Source document
################

It appears that John Smith and Sarah Waller MAY very well have been
the parents of this child, and it appears that Mrs. Sarah (Waller)
Smith was dead by at least the 1820 census (she MAY have died as a
result of having the referenced child...she would have been about the
age of 50 in 1817). If Smith W. Brown was, in fact, a child of John and
Sarah (Waller) Smith, it appears that the widower John Smith gave this
son to his "new Brown guardians" while John Smith was still alive
(though John Smith was probably in ill health at the time, and perhaps
unable to care for an infant son, since John Smith was also dead by at
least 1822).
Note: Mrs. Mary (Bennett) Brown was also a descendant of the
referenced overall Smith family (but out of a different "branch" of that
family), so she and her husband John Brown were "viable candidates" to
have taken-in a Smith child.
In 1822, there was a chancery court case where the "representatives of
the heirs of John Smith" were to divide the "estate of Maurice Smith"

################

What to produce
According to the family history text, who was the husband of Mrs. Mary (Bennett) Brown?

################

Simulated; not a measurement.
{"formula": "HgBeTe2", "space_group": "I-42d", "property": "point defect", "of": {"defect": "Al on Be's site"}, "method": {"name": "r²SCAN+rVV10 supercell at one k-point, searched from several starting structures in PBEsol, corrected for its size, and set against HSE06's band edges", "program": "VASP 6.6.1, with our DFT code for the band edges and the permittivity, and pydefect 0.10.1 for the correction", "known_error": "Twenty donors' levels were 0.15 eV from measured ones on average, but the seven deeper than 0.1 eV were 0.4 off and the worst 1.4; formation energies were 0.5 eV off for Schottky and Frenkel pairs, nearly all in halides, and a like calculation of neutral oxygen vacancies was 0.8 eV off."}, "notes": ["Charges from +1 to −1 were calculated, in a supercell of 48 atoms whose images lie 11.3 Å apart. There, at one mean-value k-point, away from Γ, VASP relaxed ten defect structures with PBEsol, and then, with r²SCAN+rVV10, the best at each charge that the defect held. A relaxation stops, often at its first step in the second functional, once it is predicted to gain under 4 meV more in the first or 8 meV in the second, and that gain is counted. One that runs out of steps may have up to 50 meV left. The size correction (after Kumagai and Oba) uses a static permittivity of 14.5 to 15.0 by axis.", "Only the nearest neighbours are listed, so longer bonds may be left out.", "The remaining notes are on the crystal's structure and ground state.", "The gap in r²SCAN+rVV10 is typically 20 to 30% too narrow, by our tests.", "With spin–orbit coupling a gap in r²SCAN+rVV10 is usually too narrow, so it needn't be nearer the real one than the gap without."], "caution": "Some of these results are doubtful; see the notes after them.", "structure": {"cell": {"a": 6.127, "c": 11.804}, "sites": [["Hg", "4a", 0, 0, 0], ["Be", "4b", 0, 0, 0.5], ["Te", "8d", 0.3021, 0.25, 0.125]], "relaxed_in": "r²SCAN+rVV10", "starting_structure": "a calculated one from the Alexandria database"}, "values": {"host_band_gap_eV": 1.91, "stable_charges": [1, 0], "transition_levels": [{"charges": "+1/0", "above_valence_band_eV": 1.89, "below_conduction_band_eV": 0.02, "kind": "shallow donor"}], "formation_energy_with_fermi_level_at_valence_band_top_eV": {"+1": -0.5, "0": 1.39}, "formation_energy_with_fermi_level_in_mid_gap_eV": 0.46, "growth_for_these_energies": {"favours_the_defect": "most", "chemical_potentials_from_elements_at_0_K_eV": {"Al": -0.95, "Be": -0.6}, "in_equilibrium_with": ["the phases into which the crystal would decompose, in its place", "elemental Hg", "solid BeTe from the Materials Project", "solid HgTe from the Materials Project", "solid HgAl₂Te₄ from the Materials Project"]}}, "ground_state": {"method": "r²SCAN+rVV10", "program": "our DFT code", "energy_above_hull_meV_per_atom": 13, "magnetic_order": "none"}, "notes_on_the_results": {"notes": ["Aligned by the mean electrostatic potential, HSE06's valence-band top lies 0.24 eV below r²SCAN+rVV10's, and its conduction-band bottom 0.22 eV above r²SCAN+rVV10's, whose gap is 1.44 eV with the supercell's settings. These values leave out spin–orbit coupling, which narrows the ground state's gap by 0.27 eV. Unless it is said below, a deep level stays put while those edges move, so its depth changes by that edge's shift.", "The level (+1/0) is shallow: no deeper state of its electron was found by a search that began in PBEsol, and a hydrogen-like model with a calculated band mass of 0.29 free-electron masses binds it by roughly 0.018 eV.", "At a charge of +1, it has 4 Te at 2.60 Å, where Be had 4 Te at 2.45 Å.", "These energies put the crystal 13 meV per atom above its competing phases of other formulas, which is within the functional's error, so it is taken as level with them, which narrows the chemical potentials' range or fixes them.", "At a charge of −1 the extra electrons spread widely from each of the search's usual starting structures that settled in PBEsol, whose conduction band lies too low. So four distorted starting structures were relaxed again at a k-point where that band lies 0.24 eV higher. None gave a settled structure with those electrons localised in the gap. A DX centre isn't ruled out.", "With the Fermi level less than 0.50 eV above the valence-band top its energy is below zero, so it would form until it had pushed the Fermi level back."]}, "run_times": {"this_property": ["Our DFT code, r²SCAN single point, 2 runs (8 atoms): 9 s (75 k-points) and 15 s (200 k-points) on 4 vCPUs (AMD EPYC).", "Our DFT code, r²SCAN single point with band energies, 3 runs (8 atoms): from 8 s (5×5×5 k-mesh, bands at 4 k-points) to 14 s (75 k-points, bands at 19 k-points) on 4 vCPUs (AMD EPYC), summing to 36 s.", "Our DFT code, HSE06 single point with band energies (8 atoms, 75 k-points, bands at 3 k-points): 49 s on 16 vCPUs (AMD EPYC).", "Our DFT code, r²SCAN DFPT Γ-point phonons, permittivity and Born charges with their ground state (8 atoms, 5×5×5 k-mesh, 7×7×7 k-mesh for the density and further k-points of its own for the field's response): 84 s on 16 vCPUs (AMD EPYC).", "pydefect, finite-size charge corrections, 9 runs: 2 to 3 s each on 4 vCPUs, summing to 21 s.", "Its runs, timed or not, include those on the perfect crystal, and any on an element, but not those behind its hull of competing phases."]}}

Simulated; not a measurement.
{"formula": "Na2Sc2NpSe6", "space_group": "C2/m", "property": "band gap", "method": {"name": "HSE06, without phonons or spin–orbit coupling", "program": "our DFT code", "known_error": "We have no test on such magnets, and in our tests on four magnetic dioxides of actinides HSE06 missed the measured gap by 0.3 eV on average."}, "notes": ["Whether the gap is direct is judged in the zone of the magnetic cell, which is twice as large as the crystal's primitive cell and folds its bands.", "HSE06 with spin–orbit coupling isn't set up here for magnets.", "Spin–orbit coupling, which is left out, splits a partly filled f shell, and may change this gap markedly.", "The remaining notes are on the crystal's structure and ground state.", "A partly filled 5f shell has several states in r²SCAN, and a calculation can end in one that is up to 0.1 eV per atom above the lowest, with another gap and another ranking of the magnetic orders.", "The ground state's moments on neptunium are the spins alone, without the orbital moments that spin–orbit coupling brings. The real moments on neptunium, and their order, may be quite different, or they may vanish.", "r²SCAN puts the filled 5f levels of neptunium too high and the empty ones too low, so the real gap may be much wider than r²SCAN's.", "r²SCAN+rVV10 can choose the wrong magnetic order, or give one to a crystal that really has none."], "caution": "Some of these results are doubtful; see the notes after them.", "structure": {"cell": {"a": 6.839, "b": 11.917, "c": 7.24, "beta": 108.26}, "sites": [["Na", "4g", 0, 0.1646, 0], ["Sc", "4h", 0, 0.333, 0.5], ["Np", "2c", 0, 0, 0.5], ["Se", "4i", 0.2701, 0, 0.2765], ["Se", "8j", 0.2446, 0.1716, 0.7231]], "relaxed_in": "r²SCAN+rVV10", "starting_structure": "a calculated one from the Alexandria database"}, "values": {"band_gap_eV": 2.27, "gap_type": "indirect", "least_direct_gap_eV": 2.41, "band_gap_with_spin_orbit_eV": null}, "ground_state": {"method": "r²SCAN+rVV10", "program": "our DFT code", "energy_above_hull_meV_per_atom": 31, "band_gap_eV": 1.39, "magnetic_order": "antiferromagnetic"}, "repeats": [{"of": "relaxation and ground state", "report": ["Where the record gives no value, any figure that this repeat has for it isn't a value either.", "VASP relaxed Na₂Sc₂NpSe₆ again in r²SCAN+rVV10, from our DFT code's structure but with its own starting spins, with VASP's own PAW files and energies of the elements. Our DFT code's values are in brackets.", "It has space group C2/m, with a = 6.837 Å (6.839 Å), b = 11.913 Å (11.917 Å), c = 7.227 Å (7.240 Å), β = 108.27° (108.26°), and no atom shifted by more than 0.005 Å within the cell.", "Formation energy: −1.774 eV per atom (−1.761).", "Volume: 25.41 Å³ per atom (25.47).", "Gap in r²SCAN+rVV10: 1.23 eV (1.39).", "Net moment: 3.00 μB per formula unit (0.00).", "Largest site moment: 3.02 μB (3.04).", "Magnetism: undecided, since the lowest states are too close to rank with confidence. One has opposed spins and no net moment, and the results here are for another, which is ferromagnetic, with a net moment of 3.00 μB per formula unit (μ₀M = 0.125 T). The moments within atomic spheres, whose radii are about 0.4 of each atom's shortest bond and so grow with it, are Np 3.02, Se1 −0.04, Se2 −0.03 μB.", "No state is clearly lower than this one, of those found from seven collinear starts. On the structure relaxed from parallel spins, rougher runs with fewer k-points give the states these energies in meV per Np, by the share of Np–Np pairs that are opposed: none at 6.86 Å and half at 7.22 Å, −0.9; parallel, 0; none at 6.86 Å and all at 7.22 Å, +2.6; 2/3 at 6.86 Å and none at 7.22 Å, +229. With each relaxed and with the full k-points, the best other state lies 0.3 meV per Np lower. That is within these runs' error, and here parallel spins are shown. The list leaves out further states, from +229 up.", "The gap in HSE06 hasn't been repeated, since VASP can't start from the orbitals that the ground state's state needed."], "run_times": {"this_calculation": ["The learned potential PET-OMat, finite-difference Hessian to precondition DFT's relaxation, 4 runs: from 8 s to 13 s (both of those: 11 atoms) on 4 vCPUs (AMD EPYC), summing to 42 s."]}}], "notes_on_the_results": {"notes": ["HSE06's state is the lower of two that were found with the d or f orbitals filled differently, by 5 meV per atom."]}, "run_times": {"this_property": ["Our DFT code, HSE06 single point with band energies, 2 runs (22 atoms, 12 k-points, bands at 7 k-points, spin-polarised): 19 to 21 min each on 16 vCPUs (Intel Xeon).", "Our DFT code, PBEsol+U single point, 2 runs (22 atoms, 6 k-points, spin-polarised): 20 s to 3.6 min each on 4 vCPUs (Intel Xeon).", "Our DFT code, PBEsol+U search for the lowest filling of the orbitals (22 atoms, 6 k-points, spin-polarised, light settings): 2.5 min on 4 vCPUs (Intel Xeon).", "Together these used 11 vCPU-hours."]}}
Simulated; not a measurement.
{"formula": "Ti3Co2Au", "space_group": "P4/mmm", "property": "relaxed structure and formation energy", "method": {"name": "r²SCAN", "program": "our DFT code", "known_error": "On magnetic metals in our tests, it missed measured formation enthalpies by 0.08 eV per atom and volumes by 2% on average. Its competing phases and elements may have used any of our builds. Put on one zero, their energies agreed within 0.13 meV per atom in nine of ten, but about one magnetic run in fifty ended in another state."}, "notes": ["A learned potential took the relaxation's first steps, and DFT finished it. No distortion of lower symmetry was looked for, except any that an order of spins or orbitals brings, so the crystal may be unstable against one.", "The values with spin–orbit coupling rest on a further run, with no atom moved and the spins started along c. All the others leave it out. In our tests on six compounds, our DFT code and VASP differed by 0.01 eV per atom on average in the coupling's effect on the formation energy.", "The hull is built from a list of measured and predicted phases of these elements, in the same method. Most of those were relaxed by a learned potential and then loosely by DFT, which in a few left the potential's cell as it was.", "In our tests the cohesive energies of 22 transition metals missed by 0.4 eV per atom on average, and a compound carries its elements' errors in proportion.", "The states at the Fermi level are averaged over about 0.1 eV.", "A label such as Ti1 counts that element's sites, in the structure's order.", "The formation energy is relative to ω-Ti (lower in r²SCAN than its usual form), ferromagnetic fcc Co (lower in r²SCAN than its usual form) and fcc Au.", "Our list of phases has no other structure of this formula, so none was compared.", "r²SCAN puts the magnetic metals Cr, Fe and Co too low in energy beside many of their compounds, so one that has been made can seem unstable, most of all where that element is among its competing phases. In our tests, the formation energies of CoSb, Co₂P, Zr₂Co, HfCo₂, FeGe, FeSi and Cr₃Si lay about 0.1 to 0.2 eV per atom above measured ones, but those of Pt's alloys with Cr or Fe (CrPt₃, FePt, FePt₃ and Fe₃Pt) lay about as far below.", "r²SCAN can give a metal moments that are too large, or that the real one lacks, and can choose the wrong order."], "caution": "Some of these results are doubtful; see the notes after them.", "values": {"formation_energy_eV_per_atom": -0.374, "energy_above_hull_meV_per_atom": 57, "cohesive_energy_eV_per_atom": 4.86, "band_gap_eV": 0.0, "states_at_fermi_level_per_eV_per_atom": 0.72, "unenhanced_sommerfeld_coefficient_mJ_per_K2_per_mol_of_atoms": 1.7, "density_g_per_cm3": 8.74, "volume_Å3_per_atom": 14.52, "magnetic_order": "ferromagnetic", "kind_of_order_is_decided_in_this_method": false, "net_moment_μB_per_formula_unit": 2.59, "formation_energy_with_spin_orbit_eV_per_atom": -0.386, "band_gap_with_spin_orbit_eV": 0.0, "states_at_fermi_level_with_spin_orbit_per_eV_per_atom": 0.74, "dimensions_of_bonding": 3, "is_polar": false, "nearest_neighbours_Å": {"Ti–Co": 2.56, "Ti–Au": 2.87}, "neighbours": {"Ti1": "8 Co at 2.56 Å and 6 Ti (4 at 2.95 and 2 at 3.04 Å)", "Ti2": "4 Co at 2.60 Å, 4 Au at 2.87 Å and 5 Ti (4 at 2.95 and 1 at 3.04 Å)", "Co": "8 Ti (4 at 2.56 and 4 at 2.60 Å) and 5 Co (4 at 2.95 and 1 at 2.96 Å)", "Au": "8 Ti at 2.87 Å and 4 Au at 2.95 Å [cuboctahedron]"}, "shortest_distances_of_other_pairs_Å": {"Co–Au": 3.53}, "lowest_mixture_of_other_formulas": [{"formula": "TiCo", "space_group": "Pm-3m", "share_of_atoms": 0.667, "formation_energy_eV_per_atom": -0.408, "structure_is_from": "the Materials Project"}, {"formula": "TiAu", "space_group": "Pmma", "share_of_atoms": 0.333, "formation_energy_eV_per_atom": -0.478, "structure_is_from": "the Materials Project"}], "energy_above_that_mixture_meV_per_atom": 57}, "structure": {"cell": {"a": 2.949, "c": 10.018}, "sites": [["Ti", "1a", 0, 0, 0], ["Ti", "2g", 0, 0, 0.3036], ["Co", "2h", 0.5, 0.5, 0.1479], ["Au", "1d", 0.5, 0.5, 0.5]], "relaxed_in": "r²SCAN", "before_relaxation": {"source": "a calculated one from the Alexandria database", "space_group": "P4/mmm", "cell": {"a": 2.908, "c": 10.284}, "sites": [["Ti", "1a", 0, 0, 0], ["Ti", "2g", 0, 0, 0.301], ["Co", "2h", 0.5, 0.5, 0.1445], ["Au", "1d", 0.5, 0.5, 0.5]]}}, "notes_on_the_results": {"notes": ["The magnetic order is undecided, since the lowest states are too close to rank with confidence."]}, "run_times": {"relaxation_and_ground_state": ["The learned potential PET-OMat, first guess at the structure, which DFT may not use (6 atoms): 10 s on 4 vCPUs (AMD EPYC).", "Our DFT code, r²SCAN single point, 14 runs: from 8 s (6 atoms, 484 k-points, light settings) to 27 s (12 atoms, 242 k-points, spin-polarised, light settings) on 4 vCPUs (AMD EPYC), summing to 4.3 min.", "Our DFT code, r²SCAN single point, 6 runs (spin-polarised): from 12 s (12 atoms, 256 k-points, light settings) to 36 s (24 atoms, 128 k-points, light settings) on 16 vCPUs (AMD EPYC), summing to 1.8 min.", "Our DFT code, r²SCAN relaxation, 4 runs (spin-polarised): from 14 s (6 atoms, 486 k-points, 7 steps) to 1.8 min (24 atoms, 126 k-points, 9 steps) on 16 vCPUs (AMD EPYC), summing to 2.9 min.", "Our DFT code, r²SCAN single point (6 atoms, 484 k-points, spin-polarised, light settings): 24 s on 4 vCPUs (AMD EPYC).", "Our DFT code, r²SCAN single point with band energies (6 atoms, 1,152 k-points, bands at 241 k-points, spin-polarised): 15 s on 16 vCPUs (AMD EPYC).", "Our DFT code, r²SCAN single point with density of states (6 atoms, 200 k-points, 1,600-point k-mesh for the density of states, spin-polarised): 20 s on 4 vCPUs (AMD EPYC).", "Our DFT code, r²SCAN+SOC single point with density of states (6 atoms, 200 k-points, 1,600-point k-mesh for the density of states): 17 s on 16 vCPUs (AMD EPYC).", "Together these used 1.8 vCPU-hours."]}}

################

Exercise output
John Brown